** Opening Source document block **

The Complete Works of Swami Vivekananda/Volume 4/Writings: Prose/Fundamentals of Religion
My mind can best grasp the religions of the world, ancient or modern, dead or living, through this fourfold division:
1. Symbology — The employment of various external aids to preserve and develop the religious faculty of man.
2. History — The philosophy of each religion as illustrated in the lives of divine or human teachers acknowledged by each religion. This includes mythology; for what is mythology to one race, or period, is or was history to other races or periods. Even in cases of human teachers, much of their history is taken as mythology by successive generations.
3. Philosophy — The rationale of the whole scope of each religion.
4. Mysticism — The assertion of something superior to sense-knowledge and reason which particular persons, or all persons under certain circumstances, possess; runs through the other divisions also.
All the religions of the world, past or present, embrace one or more of these principles, the highly developed ones having all the four.
Of these highly developed religions again, some had no sacred book or books and they have disappeared; but those which were based on sacred books are living to the present day. As such, all the great religions of the world today are founded on sacred books.
The Vedic on the Vedas (misnamed the Hindu or Brahminic).
The Avestic on the Avesta.
The Mosaic on the Old Testament.
The Buddhistic on the Tripitaka.
The Christian on the New Testament.
The Mohammedan on the Koran.
The Taoists and the Confucianists in China, having also books, are so inextricably mixed up with the Buddhistic form of religion as to be catalogued with Buddhism.
Again, although strictly speaking there are no absolutely racial religions, yet it may be said that, of this group, the Vedic, the Mosaic, and the Avestic religions are confined to the races to which they originally belonged; while the Buddhistic, the Christian, and the Mohammedan religions have been from their very beginning spreading religions.

** Closing Source document block **

Using the text on the fundamentals of religion, answer these questions.
1. Which of the four divisions is described as running through the other divisions also?
2. On what sacred book is the Avestic religion founded?
3. Which three religions are said to have been spreading religions from their very beginning?

** Opening Information given block **

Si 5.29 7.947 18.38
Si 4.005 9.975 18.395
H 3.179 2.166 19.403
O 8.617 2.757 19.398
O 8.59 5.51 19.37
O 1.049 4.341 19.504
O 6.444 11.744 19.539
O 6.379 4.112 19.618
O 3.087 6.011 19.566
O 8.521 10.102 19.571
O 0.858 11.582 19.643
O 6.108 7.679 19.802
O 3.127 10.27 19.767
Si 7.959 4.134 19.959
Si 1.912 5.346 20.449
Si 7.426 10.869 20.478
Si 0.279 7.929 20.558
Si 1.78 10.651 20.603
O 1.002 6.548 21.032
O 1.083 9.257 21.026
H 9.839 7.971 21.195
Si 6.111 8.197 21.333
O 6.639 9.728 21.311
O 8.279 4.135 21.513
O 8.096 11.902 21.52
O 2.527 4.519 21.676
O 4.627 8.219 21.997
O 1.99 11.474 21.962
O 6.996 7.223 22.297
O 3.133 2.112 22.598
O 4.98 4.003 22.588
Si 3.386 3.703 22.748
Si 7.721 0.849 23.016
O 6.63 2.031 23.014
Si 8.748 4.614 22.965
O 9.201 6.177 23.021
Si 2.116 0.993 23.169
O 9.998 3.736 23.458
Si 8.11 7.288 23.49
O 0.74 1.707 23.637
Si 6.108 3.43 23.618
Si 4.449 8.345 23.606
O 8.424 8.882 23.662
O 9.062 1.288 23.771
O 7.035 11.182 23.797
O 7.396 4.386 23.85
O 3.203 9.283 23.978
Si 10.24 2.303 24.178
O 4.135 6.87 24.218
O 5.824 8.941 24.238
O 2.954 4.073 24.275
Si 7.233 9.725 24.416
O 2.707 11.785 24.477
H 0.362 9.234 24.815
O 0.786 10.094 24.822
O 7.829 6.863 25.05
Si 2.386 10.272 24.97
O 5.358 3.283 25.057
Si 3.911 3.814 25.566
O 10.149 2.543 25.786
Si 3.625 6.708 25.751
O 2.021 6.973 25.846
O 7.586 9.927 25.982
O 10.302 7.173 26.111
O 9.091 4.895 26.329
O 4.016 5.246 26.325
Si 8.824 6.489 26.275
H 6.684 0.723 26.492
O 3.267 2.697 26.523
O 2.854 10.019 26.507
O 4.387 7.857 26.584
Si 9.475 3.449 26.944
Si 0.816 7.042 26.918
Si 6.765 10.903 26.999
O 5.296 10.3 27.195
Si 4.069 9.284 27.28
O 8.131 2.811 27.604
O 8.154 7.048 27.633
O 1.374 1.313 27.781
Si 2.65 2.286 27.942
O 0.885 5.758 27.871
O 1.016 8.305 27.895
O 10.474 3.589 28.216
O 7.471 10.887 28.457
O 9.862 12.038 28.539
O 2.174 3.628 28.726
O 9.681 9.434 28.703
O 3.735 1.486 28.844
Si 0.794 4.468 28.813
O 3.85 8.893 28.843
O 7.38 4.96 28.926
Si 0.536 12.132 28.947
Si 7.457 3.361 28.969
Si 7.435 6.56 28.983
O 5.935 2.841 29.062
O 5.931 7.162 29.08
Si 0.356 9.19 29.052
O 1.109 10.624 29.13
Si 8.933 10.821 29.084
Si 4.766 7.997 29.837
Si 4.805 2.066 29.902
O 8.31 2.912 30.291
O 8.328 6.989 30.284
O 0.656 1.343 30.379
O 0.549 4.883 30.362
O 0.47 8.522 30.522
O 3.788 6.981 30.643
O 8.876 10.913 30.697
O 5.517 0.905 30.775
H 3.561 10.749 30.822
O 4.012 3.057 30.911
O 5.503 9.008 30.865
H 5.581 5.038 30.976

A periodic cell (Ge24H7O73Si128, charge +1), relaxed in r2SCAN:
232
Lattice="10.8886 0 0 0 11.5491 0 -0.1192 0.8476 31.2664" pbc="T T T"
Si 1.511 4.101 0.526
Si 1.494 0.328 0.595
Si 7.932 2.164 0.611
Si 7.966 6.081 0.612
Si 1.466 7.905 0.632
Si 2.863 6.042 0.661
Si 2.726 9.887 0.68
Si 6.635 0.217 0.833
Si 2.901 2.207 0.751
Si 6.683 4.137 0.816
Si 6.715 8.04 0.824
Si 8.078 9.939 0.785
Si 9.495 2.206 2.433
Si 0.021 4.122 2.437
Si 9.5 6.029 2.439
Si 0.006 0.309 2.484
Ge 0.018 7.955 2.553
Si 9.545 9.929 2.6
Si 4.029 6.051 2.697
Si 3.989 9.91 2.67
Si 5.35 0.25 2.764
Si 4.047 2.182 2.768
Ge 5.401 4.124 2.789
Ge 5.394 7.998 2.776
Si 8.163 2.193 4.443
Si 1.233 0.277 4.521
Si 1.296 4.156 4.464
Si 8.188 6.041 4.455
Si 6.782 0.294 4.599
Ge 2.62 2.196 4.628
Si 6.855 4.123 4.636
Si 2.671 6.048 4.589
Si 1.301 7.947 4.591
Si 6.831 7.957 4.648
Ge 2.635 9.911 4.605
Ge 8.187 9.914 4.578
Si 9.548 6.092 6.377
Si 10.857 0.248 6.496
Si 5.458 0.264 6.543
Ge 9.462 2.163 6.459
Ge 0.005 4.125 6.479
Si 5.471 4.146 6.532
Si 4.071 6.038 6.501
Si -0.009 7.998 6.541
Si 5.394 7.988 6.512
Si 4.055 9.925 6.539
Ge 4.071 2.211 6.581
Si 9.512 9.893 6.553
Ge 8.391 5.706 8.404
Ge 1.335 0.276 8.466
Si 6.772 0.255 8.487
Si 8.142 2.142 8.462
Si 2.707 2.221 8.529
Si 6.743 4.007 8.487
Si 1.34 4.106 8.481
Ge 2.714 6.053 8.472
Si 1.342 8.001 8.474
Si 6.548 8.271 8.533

** Closing Information given block **
** Opening Information given block **

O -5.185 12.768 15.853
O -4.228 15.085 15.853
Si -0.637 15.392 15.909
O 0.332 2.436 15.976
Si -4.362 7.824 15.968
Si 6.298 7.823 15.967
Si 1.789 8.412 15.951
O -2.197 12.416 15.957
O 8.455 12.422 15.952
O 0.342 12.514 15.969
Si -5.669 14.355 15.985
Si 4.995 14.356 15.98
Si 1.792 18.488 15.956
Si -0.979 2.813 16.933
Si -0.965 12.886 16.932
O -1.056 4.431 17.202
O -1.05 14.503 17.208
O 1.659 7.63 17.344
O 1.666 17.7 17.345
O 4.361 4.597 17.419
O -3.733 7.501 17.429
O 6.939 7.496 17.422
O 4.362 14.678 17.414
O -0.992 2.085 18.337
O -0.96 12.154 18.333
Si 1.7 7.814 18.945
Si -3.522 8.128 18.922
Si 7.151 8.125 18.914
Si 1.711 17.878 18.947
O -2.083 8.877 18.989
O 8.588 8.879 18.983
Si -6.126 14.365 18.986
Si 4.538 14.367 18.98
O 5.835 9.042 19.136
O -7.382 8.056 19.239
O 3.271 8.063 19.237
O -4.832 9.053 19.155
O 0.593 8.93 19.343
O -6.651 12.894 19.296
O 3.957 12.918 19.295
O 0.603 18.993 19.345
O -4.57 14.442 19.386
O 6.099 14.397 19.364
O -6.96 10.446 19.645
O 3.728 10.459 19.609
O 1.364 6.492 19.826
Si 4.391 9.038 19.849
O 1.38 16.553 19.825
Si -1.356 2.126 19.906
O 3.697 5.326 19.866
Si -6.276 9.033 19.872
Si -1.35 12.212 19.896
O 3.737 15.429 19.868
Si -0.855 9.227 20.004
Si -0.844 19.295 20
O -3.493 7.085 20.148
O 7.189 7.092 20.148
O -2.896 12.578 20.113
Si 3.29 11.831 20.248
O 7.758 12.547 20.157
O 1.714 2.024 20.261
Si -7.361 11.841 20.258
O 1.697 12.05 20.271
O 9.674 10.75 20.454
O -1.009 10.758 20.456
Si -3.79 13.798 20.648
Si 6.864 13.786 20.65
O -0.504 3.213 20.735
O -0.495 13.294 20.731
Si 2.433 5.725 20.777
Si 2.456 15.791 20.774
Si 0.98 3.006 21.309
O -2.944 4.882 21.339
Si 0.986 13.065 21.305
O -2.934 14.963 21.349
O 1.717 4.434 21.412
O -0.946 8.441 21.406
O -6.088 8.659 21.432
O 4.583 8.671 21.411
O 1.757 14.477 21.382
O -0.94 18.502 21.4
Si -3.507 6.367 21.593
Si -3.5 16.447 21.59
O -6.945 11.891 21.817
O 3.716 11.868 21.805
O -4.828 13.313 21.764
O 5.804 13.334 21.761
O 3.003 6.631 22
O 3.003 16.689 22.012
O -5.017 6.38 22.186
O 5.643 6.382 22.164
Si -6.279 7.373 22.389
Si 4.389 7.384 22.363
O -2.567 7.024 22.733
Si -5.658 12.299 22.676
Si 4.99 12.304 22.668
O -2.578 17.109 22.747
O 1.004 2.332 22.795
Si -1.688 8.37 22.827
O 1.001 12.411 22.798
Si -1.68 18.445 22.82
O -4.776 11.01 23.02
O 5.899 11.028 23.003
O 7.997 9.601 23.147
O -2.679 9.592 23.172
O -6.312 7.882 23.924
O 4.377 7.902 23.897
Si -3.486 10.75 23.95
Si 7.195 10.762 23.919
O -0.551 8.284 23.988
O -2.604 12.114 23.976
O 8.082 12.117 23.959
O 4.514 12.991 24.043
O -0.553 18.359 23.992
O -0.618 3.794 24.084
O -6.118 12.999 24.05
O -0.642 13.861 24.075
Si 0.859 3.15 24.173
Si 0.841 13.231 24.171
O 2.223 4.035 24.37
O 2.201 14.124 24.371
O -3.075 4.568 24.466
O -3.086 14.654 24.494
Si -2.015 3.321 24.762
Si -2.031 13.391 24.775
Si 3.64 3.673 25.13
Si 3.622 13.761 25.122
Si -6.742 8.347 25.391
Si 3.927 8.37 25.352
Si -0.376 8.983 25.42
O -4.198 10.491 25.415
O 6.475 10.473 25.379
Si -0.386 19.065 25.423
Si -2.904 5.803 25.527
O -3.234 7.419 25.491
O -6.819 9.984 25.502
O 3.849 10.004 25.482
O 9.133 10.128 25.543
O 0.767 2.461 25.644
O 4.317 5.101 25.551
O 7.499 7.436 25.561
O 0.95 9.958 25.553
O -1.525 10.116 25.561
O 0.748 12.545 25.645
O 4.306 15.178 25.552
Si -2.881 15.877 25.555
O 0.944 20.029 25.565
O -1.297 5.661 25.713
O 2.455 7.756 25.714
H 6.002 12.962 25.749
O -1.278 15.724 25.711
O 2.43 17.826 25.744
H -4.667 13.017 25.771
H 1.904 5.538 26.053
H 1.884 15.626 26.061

** Closing Information given block **

▶ [Output for this task]:
1. Mysticism.
2. The Avesta.
3. The Buddhistic, the Christian, and the Mohammedan religions.